BILL SHORTEN, LEADER OF THE OPPOSITION
CHRIS BOWEN, SHADOW TREASURER
ANDREW LEIGH, SHADOW ASSISTANT TREASURER
A FAIRER TAX SYSTEM FOR ALL AUSTRALIANS
Today Labor is announcing new plans to improve our tax system so that it is fair for all Australians.
A Shorten Labor Government will introduce a standard minimum 30 per cent tax rate for discretionary trust distributions to mature beneficiaries (people over the age of 18).
Labor’s policy will tackle the use of income splitting to minimse tax – making the tax system fairer and improving the budget bottom line.
Australia currently has a two-class tax system. While most people pay the tax that they owe through normal PAYG arrangements, the system includes generous subsidies and loopholes which allow some wealthier people to minimise their tax.
Wealthy individuals are much more likely to benefit from a trust than low and middle income earners. The average amount of money held in private trusts by the wealthiest 20 per cent of households is $123,000, while for the next wealthiest quintile it is just $4,000.
Individuals and businesses use trusts for a range of legitimate reasons, such as asset protection and business succession. But in some cases, trusts are used solely for tax minimisation.
Discretionary trusts allow for trust income to be distributed on an entirely discretionary basis. This means distributions can be artificially split between different people in lower tax brackets so that the tax paid on the overall amount is much less than it would otherwise be.

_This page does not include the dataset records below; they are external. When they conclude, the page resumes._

Compound; Symmetry; Case; Method; Remark; Result; measured
intermetallic Mg2Sr; I41/amd, tetragonal; -; PBEsol+U; -; volume per atom 30.5 A^3/atom; Mg2Sr (P63/mmc): volume = 31.40 Å³/atom (diffraction)
intermetallic Au2Ag; Immm, orthorhombic; -; PBEsol; -; "electronic density of states near the Fermi level (within about 0.2 eV) 0.273 states/eV per atom; avg. Fermi velocity v_F 11.59 10⁵ m/s; Voigt–Reuss–Hill shear modulus 32.15 GPa; Young's modulus (Voigt–Reuss–Hill average) 90.26 GPa; Poisson's ratio (Voigt–Reuss–Hill average) 0.404; longitudinal sound speed in the polycrystalline material 3.473 km s⁻¹"; -
delafossite CuGaO2; R-3m; at 7.5 GPa; PBEsol+U; -; "average ε_∞ 5.212; n_∞ (orientational average) 2.283; birefringence (n_e − n_o) -0.171"; -
Zn3BeSeTe3; Amm2, orthorhombic; -; PBEsol; without LO-TO splitting; maximum zone-center phonon frequency (no LO-TO splitting) 469 cm^-1; -
LuCsTeSe; R3m, rhombohedral; -; HSEsol; -; calculated band gap 2.02 eV; -
barium rhenium hydride Ba2ReH7; Cm, monoclinic; -1.6% (001) biaxial strain; HISS+SOC; -; calculated band gap 2.61 eV; -
Ga4NP2As; Cm, monoclinic; -1.2% (001) biaxial strain; r2SCAN; -; "total energy per atom referenced to zero strain 3.051 meV/atom; mean in-plane stress σ_∥ (positive = tensile) -2.263 GPa"; -
magnesium yttrium nitride MgY3N; Pmmm, orthorhombic; -; r²SCAN+SOC; -; volume per atom 23.7 A^3/atom; -
Sc4CO; P2/m; -; PBEsol; -; ρ(300 K) 40.7 micro-ohm cm; -
rubidium calcium tin oxide Rb2CaSnO4; P2/m, monoclinic; -; MACE-MPA-0+D3(BJ) (machine-learned potential); -; formation energy -2.13 eV/atom; -
ScY3Ga2N6; P3m1; -; r2SCAN; -; lowest optical phonon frequency at Γ (imaginary shown as negative) 54.83 cm^-1; -
BiSc4Sb3Te4; I4mm, tetragonal; -; PET-OMat-S (machine-learned potential); -; "elastic modulus C44 16.48 GPa; Poisson's ratio (Voigt–Reuss–Hill average) 0.270; longitudinal sound speed in the polycrystalline material 3.691 km s⁻¹; aggregate shear-wave velocity V_S 2.071 km s⁻¹; elastic Debye temperature θ_D 227.9 K"; -
ordered In0.2Ga0.2Al0.6As; Imm2, orthorhombic; -; r2SCAN; -; electron band mass 0.12 m_0; -
francium zinc fluoride Fr2ZnF4; I4/mmm, tetragonal; -; PBEsol; -; static ε_r 10.4; -
Be2Al2Si2P5N; P1; -; PET-OMat-S+D3(BJ) (machine-learned potential); -; "Voigt–Reuss–Hill shear modulus 62.56 GPa; Young's modulus (Voigt–Reuss–Hill average) 156.1 GPa; largest normal-mode wavenumber at the simulation cell's Brillouin-zone center 705.5 cm^-1; formation energy referenced to the Cc phases of BeAlSiN3 and BeAlSiP3 130.5 meV/atom; Poisson's ratio (Voigt–Reuss–Hill average) 0.248; longitudinal sound speed in the polycrystalline material 8.419 km s⁻¹"; -
Zr2Se; P63/mmc; -; r2SCAN; -; "electronic density of states near the Fermi level (within about 0.2 eV) 0.520 states/eV per atom; Drude plasma energy ħω_p averaged over directions 1.867 eV; free-carrier plasma energy in the ab plane 1.994 eV; intraband plasma energy for polarisation parallel to the c axis 1.584 eV; ρ × λ (directional average) 36.39 10⁻¹⁶ Ω m²; (ρλ)_ab 33.67 10⁻¹⁶ Ω m²"; -
vanadium monoarsenide; I41md, tetragonal; -; PET-OMAD-S (machine-learned potential); -; lowest optical phonon frequency at Γ (imaginary shown as negative) 163.8 cm^-1; -
intermetallic MgAgAl; Cmcm, orthorhombic; -; r2SCAN; -; formation energy -0.10 eV/atom; -
silver cadmium aluminum telluride AgCd2AlTe4; I-42m, tetragonal; -; PBEsol; doubtful; "average ε_∞ 9.038; n_∞ (orientational average) 3.006"; -
Sr2Pd2Mn2Si3Ge; C2; -; r2SCAN; doubtful; volume per atom 19.0 A^3/atom; -
strontium silver arsenide Sr4AgAs; P2/m, monoclinic; -; HISS; -; calculated band gap 0.00 eV; -
AgCu4Sn; F-43m; -; MACE-MPA-0 (machine-learned potential); -; "Voigt–Reuss–Hill shear modulus 31.46 GPa; Young's modulus (Voigt–Reuss–Hill average) 84.51 GPa; elastic modulus C11 122.0 GPa; elastic modulus C12 73.85 GPa; elastic modulus C44 37.65 GPa; Poisson's ratio (Voigt–Reuss–Hill average) 0.343"; -
titanium platinum nitride Ti3PtN; Pm-3m, cubic; in the Cr3PtN lattice; r2SCAN; -; electronic density of states near the Fermi level (within about 0.2 eV) 0.537 states/eV per atom; -
GaAlAuPt3Mg4; P1, triclinic; -; r2SCAN; -; formation energy -0.78 eV/atom; -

While artificial income splitting is completely legal, that doesn’t mean it is fair.
Ordinary PAYG workers do not have the option of artificially splitting their income among different family members to lower their tax bill.
Labor wants to change the system so that PAYG taxpayers aren’t subsidising the tax breaks of much wealthier Australians.
Under Labor’s policy, individuals and businesses will still be able to use discretionary trusts. However, the new minimum 30 per cent tax rate on distributions will make sure discretionary trusts cannot be used as a vehicle for aggressive tax minimisation.
Labor’s policy builds on the reforms of former Treasurer John Howard in the early 1980s. Mr Howard cracked down on artificial income splitting to minors by taxing distributions at the top marginal tax rate. Labor’s policy extends this principle to adult beneficiaries, but at a less punitive rate of 30 per cent.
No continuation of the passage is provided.